Exercise text -

- Opening Delimiter -

Practical SQL: Selecting One of a Set of Duplicates

SQL
Typography
  • Smaller Small Medium Big Bigger
  • Default Helvetica Segoe Georgia Times

Today's article shows you how to take advantage of DB2 for i to fix an all-too-common problem.

 

Moving from traditional DDS environments to a pure SQL configuration requires some rethinking and sometimes a little re-engineering. One case has to do with duplicate keys. We sometimes end up with databases where we have "almost" duplicate records. That is, the same record (typically, some type of master data) gets written multiple times with nothing different except the timestamp or some other inconsequential field. It doesn't affect our application because when we CHAIN we get the first record of the set and since the meaningful data is the same for all records, we never notice. But then we go to SQL and we need to create a primary key over the file. We create our new DDL-defined table and attempt to copy our data, but the copy fails because of duplicate keys. Today I'll show you an easy way to clean that data up.

 

Problems with Selecting the Data

When moving from DDS to DDL, the best scenario is when all we have to do is create a new table with all the fields from the original file and then just copy the data in. So the basic process is pretty simple: we select all the fields from all the records from the first file and insert them into the second file. The problem arises when you have more than one record with the same key fields. And remember, I'm asserting that the rest of the important fields in the duplicate records are the same. If they're notif you have records with the same key but different datathen you have a different problem. But if the case is as I described and the only differences in the data are things like timestamps or change counts, then all you want is one record from each set; you don't really care which one.

 

If you're familiar with SQL, you're probably already saying to yourself, "Joe, all we need to do is use the DISTINCT keyword!" And yes, you would be right if all the fields were duplicated. But because the timestamps are different, you would get every record, including the "almost" duplicates. So DISTINCT doesn't really work very well. The next way to go would be to use GROUP BY. For that solution, you would have a GROUP BY clause on the key fields. However, as anyone who has worked with grouping in SQL knows, you can't then just select the non-key fields. Instead, you have to use some sort of aggregate (like MAX) on the other fields. You'll have to list every field in the file in the main SELECT clause with all non-key fields as aggregates (and then list all the important fields again in the GROUP BY). If it's a typical master record with dozens of fields, the result can get quite unwieldy. Imagine a customer master record with only one primary key field but dozens of data fields:

 

SELECT CMCUST, MAX(CMSTAT), MAX(CMNAME), MAX(CMADR1), (…), MAX(CMTIME)
FROM CUSTMAST GROUP BY CMCUST

 

As you can see, the more fields in the file, the longer and more difficult to maintain the statement becomes. Now, we RPG dinosaurs would like to point out that this is a perfect job for the RPG cycle. We'd simply put a good old L1 indicator on the key field(s) and then only do a write at L1 time, but we know that the cycle makes people's heads explode these days, so we need to figure out a more elegant solution. (And when we say "elegant," we really just mean one that doesn't use I-specs.)

- Closing Delimiter -

Task statement - According to the article on selecting one of a set of duplicates in SQL, why does the copy into the new DDL-defined table fail?

Input data -
- Opening Delimiter -

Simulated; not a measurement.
{"formula": "Cd2TeSe", "space_group": "P-4m2", "property": "surface energy and band edges", "of": {"face": "(0 0 1)", "terminations": ["half a plane of Cd, with Se at 1.46 Å beneath it as cut", "half a plane of Cd, with Te at 1.68 Å beneath it as cut"]}, "method": {"name": "r²SCAN+rVV10 on a slab, with HSE06 for the band edges that are marked so", "program": "dft", "known_error": "In our tests on ten faces, ionisation energies were on average 0.4 eV off in HSE06 and 0.8 in r²SCAN, and up to 1.1 and 1.7 too low (MgO), and seven faces' affinities 0.3 and 0.4 eV off on average, and up to 0.9 and 1.2; the surface energy is untested."}, "notes": ["The cut leaves half of one plane on each side, and a face that ends in a whole plane can have very different values.", "The cut breaks 5.0 Cd–Se (2.67 Å) and 5.0 Cd–Te (2.80 Å) bonds per nm², for the two new faces together.", "The slab's two sides differ, so its energy and stress are their means, and any pair of numbers is in the order of the terminations.", "The slab is bare and stoichiometric. A learned potential (PET-OMat) chose its cut and starting positions, from which r²SCAN+rVV10 relaxed it, with its middle held. A reconstruction may have been missed.", "The remaining notes are on the crystal's structure and ground state.", "Without spin–orbit coupling, a narrow gap in r²SCAN+rVV10 of a compound of Sb, Te, Hg or Tl can be too wide as well as too narrow.", "With spin–orbit coupling a gap in r²SCAN+rVV10 is usually too narrow, so it needn't be nearer the real one than the gap without."], "caution": "Some of these results are doubtful; see the notes after them.", "structure": {"cell": {"a": 4.47, "c": 6.284}, "sites": [["Cd", "2g", 0, 0.5, 0.2679], ["Te", "1a", 0, 0, 0], ["Se", "1c", 0.5, 0.5, 0.5]], "relaxed_in": "r²SCAN+rVV10", "starting_structure": "a calculated one from the Materials Project", "slab": {"atoms": 24, "thickness_A": 18.9, "surface_cell": {"a": 6.32, "b": 6.32, "gamma": 90.0}}}, "values": {"mean_surface_energy_J_per_m2": 0.5, "ionisation_energy_eV": [5.51, 5.36], "electron_affinity_eV": [4.6, 4.44], "ionisation_energy_hse06_eV": [5.73, 5.58], "electron_affinity_hse06_eV": [4.38, 4.23], "mean_tensile_surface_stress_averaged_over_directions_N_per_m": 0.1, "outer_atoms_move_out_from_slab_middle_A": [{"Cd": -1.3}, {"Cd": -1.52}]}, "ground_state": {"method": "r²SCAN+rVV10", "program": "dft", "energy_above_hull_meV_per_atom": 15, "magnetic_order": "none"}, "notes_on_the_results": {"notes": ["Relaxing moves Cd atoms by up to 1.5 Å, so the values are of a face that has rearranged, and may no longer end as it was cut.", "The values leave out spin–orbit coupling, which takes the crystal's gap from 0.92 to 0.70 eV, and can move both band edges."]}, "run_times": {"this_property": ["The learned potential PET-OMat, first guess at the structure, which DFT may not use (4 atoms): 7 s on 4 vCPUs (Intel Xeon).", "The learned potential PET-OMat, screening and relaxations of candidate slabs, 3 runs (at most 128 atoms): from 28 s (1 face) to 2.1 min (12 faces) on 16 vCPUs (Intel Xeon), summing to 3.1 min.", "r²SCAN+rVV10 relaxation in a fixed cell (28 atoms, 12 k-points, cell with vacuum, 4 steps): 5 s on one H100 GPU.", "r²SCAN+rVV10 relaxation in a fixed cell, 5 runs (cell with vacuum, 5 steps): from 29 s (24 atoms, 16 k-points) to 1.8 min (48 atoms, 10 k-points) on 16 vCPUs, summing to 5.5 min.", "r²SCAN+rVV10 relaxation in a fixed cell, 2 runs (16 atoms, cell with vacuum): 28 s (16 k-points, 6 steps) and 88 s (20 k-points, 5 steps) on 4 vCPUs.", "r²SCAN+rVV10 single point, 10 runs: from 11 s (4 atoms, 320 k-points) to 1.8 min (28 atoms, 20 k-points, cell with vacuum) on 4 vCPUs, summing to 6.3 min.", "r²SCAN+rVV10 single point, 7 runs (cell with vacuum): from 20 s (24 atoms, 25 k-points) to 72 s (48 atoms, 21 k-points) on 16 vCPUs (AMD EPYC), summing to 4.4 min.", "r²SCAN+rVV10 single point (32 atoms, 21 k-points, cell with vacuum): 4 s on one H100 GPU.", "r²SCAN+rVV10 single point with band energies, 4 runs (cell with vacuum): from 26 s (24 atoms, 25 k-points, bands at 13 k-points) to 2.4 min (48 atoms, 21 k-points, bands at 21 k-points) on 16 vCPUs (AMD EPYC), summing to 5.4 min.", "r²SCAN+rVV10 single point with band energies, 2 runs (4 atoms, bands at 1 k-point): 6 s (108 k-points) and 7 s (245 k-points) on 4 vCPUs (AMD EPYC).", "HSE06 single point (4 atoms, 108 k-points): 15 s on 16 vCPUs (Intel Xeon).", "HSE06 single point, 3 runs (cell with vacuum): from 3.7 min (16 atoms, 12 k-points) to 21 min (28 atoms, 6 k-points) on 16 vCPUs (AMD EPYC), summing to 29 min.", "HSE06 single point, unfinished (32 atoms, 8 k-points, cell with vacuum): 5.0 h on 16 vCPUs (AMD EPYC).", "Together these used 93 vCPU-hours and 9 s of an H100.", "These runs were for 4 cuts of its faces together."]}}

- Closing Delimiter -

Solution for this problem - Because of duplicate keys.